JEFFREY BROWN: And we turn to the turmoil in Greece, and still no sure thing that Europe has solved its debt crisis.

We begin in Athens with a report from James Mates of Independent Television News.

JAMES MATES: The morning after a particularly violent night before. Even for a city that is well used to street protests and angry confrontations, the burning of 48 buildings, the looting of 150 more was something different.

These scenes last night in a major European capital were enough to make even the most optimistic fear for where we’re heading, 100,000 on the streets and a hard-core so angry they struck out indiscriminately.

In parliament, M.P.s were voting as they had been ordered to by the Eurozone, but in doing so, the Greek body politic appeared to be suffering a collective nervous breakdown. One in six M.P.s were expelled from their parties last night. Two years ago, Greek conservatives were expelled after voting for austerity. Last night, they were chucked out for voting against it, and this the party likely to form the next government here.
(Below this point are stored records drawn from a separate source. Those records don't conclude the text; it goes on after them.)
Relaxed point defects in KNa3Ga4Se6 (C2/m)

Each is one defect in a periodic cell, named by the atoms that it adds and removes. Nearby atoms may have rearranged, and its site needn't be the most stable one. Unless it was free, the lattice is the bulk crystal's, which may come from another functional.

One Ga vacancy (Ga15K4Na12Se24, charge -1), relaxed in r2SCAN+rVV10:
55
Lattice="-5.7679 -5.9883 8.3342 -5.7679 5.9883 8.3342 -8.062 -5.9883 -8.329" pbc="T T T"
Na -9.109 -3.967 -4.454
Se -4.746 -3.822 -2.362
Se -7.919 -5.968 -2.261
Se -11.601 -3.822 -2.27
Se -8.148 -2.132 -2.32
Se -11.765 -8.166 -1.863
Ga -3.479 -2.005 -1.27
Ga -6.921 -3.96 -1.243
Ga -10.347 -2.004 -1.219
K -10.32 -5.93 0.033
Ga -6.924 -3.953 1.207
Ga -13.813 -3.932 1.242
Ga -10.35 -1.998 1.242
Ga -3.483 -1.996 1.19
Se -12.653 -9.7 1.785
Se -12.929 -6.043 1.942
Se -9.121 -8.151 2.245
Se -9.09 -3.815 2.337
Se -12.559 -2.083 2.304
Se -5.696 -2.109 2.26
Se -9.345 -0.009 2.291
Se -2.523 0.001 2.26
Na -11.614 -7.864 3.897
Na -15.006 -6.086 3.926
Na -11.584 -4.176 4.028
Na -11.586 0.041 4.082
Na -8.044 -5.995 4.205
Na -15.061 -1.861 4.22
Na -8.044 1.827 4.201
Na -4.711 -3.994 4.366
Na -7.974 -1.902 4.385
Na -4.569 -0.109 4.404
Se -17.075 -6.009 6.023
Se -10.261 -6.023 5.995
Se -13.892 -3.828 5.98
Se -10.471 -2.169 5.998
Se -7.045 3.813 5.99
Se -6.962 -3.77 6.453
Se -6.637 -0.146 6.498
Ga -16.069 -3.996 7.092
Ga -9.286 -4.037 7.1
Ga -12.653 -2.01 7.08
Ga -5.775 2.028 7.156
Ga -5.801 -2.156 8.215
K -12.682 -5.919 8.308
K -9.327 0.083 8.281
K -5.772 5.806 8.3
Ga -16.106 -4.029 9.495
Ga -9.284 -3.983 9.504
Ga -12.685 -2.016 9.539
Se -7.801 -2.152 10.071
Se -11.697 0.024 10.572
Se -8.014 2.192 10.617
Se -11.451 -3.826 10.653
Na -10.3 -1.873 12.424

One Ga vacancy (Ga15K4Na12Se24, charge -3), relaxed in r2SCAN+rVV10:
55
Lattice="-5.7679 -5.9883 8.3342 -5.7679 5.9883 8.3342 -8.062 -5.9883 -8.329" pbc="T T T"
Na -9.123 -4.038 -4.341
Se -8.144 -2.155 -2.275
Se -11.538 -8.167 -2.187
Se -7.917 -5.99 -2.226
Se -11.601 -3.838 -2.248
Ga -6.902 -3.986 -1.221
Ga -10.365 -2.014 -1.209
Ga -3.458 -1.981 -1.239
K -10.438 -6.037 0.007
K -6.91 -0.024 0
Ga -13.831 -7.999 0.052
Ga -6.936 -3.991 1.214
Ga -13.79 -3.945 1.212
Ga -10.364 -1.987 1.232
Ga -3.458 -2.014 1.203
Se -12.516 -9.874 2.222
Se -12.841 -5.902 2.18
Se -12.599 -2.017 2.231
Se -9.128 -8.133 2.264
Se -9.144 -3.867 2.27
Se -5.687 -2.154 2.251
Se -9.26 -0.057 2.264
Se -2.521 -0.008 2.253
Na -11.587 -7.86 4.021
Na -15.02 -6.101 3.983
Na -11.598 -4.088 4.071
Na -11.545 0.072 4.075
Na -8.046 -5.904 4.259
Na -4.709 -4.035 4.34
Na -15.087 -1.944 4.275
Na -8.001 -1.875 4.312
Na -4.579 -0.106 4.346
Na -8.012 1.9 4.259
Se -10.476 -2.147 6.034
Se -17.076 -6.001 6.077
Se -10.338 -6.047 6.058
Se -13.827 -3.913 6.078
Se -7.077 -3.882 6.135
Se -6.767 0.091 6.141
Se -10.452 2.118 6.078
Se -7 3.979 6.077
Ga -16.072 -3.953 7.121
Ga -9.24 -4.046 7.083
Ga -12.655 -2.029 7.11
Ga -5.819 2.046 7.102
K -5.766 -5.868 8.33
K -9.169 -0.049 8.311
Ga -9.305 -3.962 9.53
Ga -16.133 -4.052 9.569
Ga -12.7 -2.03 9.555
Se -8.05 -2.183 10.484
Se -11.531 -3.902 10.612
Se -11.678 0.002 10.559
Se -7.996 2.152 10.587
Na -10.265 -1.932 12.389

One Ga vacancy (Ga15K4Na12Se24, charge -2, atomic moments summing to 0.7 μB), relaxed in r2SCAN+rVV10:
55
Lattice="-5.7679 -5.9883 8.3342 -5.7679 5.9883 8.3342 -8.062 -5.9883 -8.329" pbc="T T T"
Na -9.102 -4.01 -4.414
Se -7.91 -5.98 -2.257
Se -11.599 -3.823 -2.271
Se -8.139 -2.14 -2.309
Se -11.659 -8.179 -2.026
Ga -3.467 -1.992 -1.27
Ga -6.91 -3.971 -1.242
Ga -10.346 -2.011 -1.221
K -10.373 -5.986 0.013
Ga -6.928 -3.977 1.203
Ga -13.805 -3.929 1.207
Ga -10.357 -1.995 1.235
Ga -3.478 -2.009 1.186
Se -12.573 -9.795 1.993
Se -12.9 -5.977 2.029
Se -9.119 -8.146 2.258
Se -9.114 -3.847 2.297
Se -12.58 -2.052 2.264
Se -5.697 -2.135 2.251
Se -9.284 -0.043 2.274
Se -2.528 -0.013 2.251
Na -11.599 -7.868 3.943
Na -15.029 -6.098 3.934
Na -11.604 -4.141 4.027
Na -11.593 0.106 4.018
Na -8.015 -5.911 4.247
Na -4.713 -4.025 4.342
Na -15.135 -1.906 4.29
Na -8.001 -1.885 4.34
Na -8.012 1.841 4.261
Na -4.58 -0.099 4.362
Se -17.075 -6.009 6.047
Se -10.298 -6.031 6.011
Se -13.858 -3.875 6.019
Se -10.479 -2.155 6.003
Se -10.482 2.141 6.014
Se -7.022 3.923 6.013
Se -7.024 -3.804 6.315
Se -6.708 -0.003 6.286
Ga -16.063 -3.988 7.109
Ga -9.282 -4.034 7.093
Ga -12.653 -2.022 7.087
Ga -5.8 2.062 7.104
Ga -5.795 -2.07 8.231
K -12.677 -5.968 8.311
K -9.25 0.018 8.288
K -5.768 5.949 8.314
Ga -16.104 -4.047 9.538
Ga -9.316 -3.984 9.521
Ga -12.697 -2.023 9.545
Se -7.943 -2.179 10.278
Se -11.509 -3.874 10.634
Se -11.681 0.011 10.56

ELENA PANARITIS, Greek politician: They don’t want more austerity measures. That’s pretty much the end of it. That’s the bottom line. They have had seven austerity packages. I think they’ve had enough. And I understand them. You know, I believe that they’ve had enough.

JAMES MATES: Athenians surveying the damage today could only agree and found few grounds for optimism.

Is there worse to come? Is there?

WOMAN: I think so. I think this is not the end of it. And the whole Greek society right now is rather numb.

MAN: How worse can it get? I think then it’s going to be like World War III.

JAMES MATES: Do you think that there might be worse to come?

WOMAN: Obviously, in three months, we will be here and we will see the same happening again.

JAMES MATES: Even after they withstood all of this in order to get their austerity package through, there are still voices in Europe who are asking whether the Greeks can be trusted, whether they have done enough, whether they should get their bailout money.

Without that money, Greece is bankrupt, and all bets are off. And, as last night proved, that will put us into very dangerous territory.